Here’s some quick notes on how I think of LessWrong user data.
Any data that’s already public—reacts, tags, comments, etc—is fair game. It just seems nice to do some data science and help folks uncover interesting patterns here.
On the other side of the spectrum, me and the team generally never look at users’ up and downvotes, except in cases where there’s strong enough suspicion of malicious voting behavior (like targeted mass downvoting).

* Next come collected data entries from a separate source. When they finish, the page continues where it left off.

Simulation summary

With PBEsol, we obtain for MnFe3 in No. 25 a first-shell Mn bond distance (max.) of 2.455 Å.
With PBEsol, we obtain for MnCoPdNi in No. 25 a first-shell Mn bond distance (max.) of 2.788 Å.
Calculations on Y4MnCuTi2O12 in No. 2 (biaxial ε∥ = -1.5%, (001) plane) with PBE yield a first-shell Mn bond distance (max.) of 2.226 Å and a perpendicular strain ε⊥ along the (001) normal of 1.572 %.
Calculations on MnFe2Ni3 in No. 51 (+0.75% strain applied along the [001] axis) with PBE yield a first-shell Mn bond distance (max.) of 2.539 Å and an average lateral strain of -0.299 %.
Calculations on LaMnSi2 in No. 63 (biaxial ε∥ = -1%, (010) plane) with PBEsol yield a first-shell Mn bond distance (max.) of 2.371 Å and a perpendicular strain ε⊥ along the (010) normal of 0.817 %.
Calculations on MnNbSi2 in P21 (+1.6% uniaxial strain along [010]) with PBEsol yield a first-shell Mn bond distance (max.) of 2.293 Å and an average lateral strain of -0.445 %.
With PBE, we obtain for MnGe3S2Se2 in No. 44 (biaxial ε∥ = +1.5%, (001) plane) a first-shell Mn bond distance (max.) of 2.809 Å and a perpendicular strain ε⊥ along the (001) normal of -0.382 %.
Calculations on MnNi in Amm2 (+2% uniaxial strain along [010]) with PBEsol yield a first-shell Mn bond distance (max.) of 2.558 Å and an average lateral strain of -0.487 %.
With PBE, we obtain for Ta2VMn in No. 10 (biaxial ε∥ = -1%, (001) plane) a first-shell Mn bond distance (max.) of 3.192 Å and a perpendicular strain ε⊥ along the (001) normal of 1.164 %.
Calculations on ordered MnS0.5Te0.5 in No. 11 (-0.8% strain applied along the [001] axis) with PBE yield a first-shell Mn bond distance (max.) of 2.875 Å and an average lateral strain of 0.203 %.
Calculations on MnFeNi2 in No. 47 (biaxial ε∥ = -1.2%, (001) plane) with PBEsol yield a first-shell Mn bond distance (max.) of 2.493 Å and a perpendicular strain ε⊥ along the (001) normal of 0.759 %.
With PBEsol, we obtain for MnFe2Ni5 in C222 (+3% biaxial strain in the (001) plane) a first-shell Mn bond distance (max.) of 2.588 Å and a perpendicular strain ε⊥ along the (001) normal of -1.741 %.
Calculations on orthorhombic Ca3Mn2O7 in No. 36 (-1.5% strain applied along the [001] axis) with r²SCAN yield a first-shell Mn bond distance (max.) of 1.929 Å and an average lateral strain of 0.418 %.
With PBE, we obtain for MnCoOS in No. 8 (-2% strain applied along the [010] axis) a first-shell Mn bond distance (max.) of 2.081 Å and an average lateral strain of 0.514 %.
With PBE, we obtain for Rb2MnSe2 in No. 72 a first-shell Mn bond distance (max.) of 2.576 Å.
With PBEsol, we obtain for Mn3O4 in Fdd2 a first-shell Mn bond distance (max.) of 1.991 Å.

Then there’s stuff in the middle. Like, what if we tell a user “you and this user frequently upvote each other”? That particular example currently feels like it reveals too much private data. As another example, the other day me and a teammate had a discussion of whether, on the matchmaking page, we could show people recently active users who already checked you, to make it more likely you’d find a match. We tenatively postulated it would be fine to do this as long as seeing a name on your match page gave no more than like a 5:1 update about those people having checked you. We sketched out some algorithms to implement this, that would also be stable under repeated refreshing and similar. (We haven’t implemented the algorithm nor the feature yet.)
So my general take on features “in the middle” is for now to treat them on a case by case basis, with some principles like “try hard to avoid revealing anything that’s not already public, and if doing so, try to leave plausible deniability bounded by some number of leaked bits, only reveal metadata or aggregate data, reveal it only to one other or a smaller set of users, think about whether this is actually a piece of info that seems high or low stakes, and see if you can get away with just using data from people who opted in to revealing it”.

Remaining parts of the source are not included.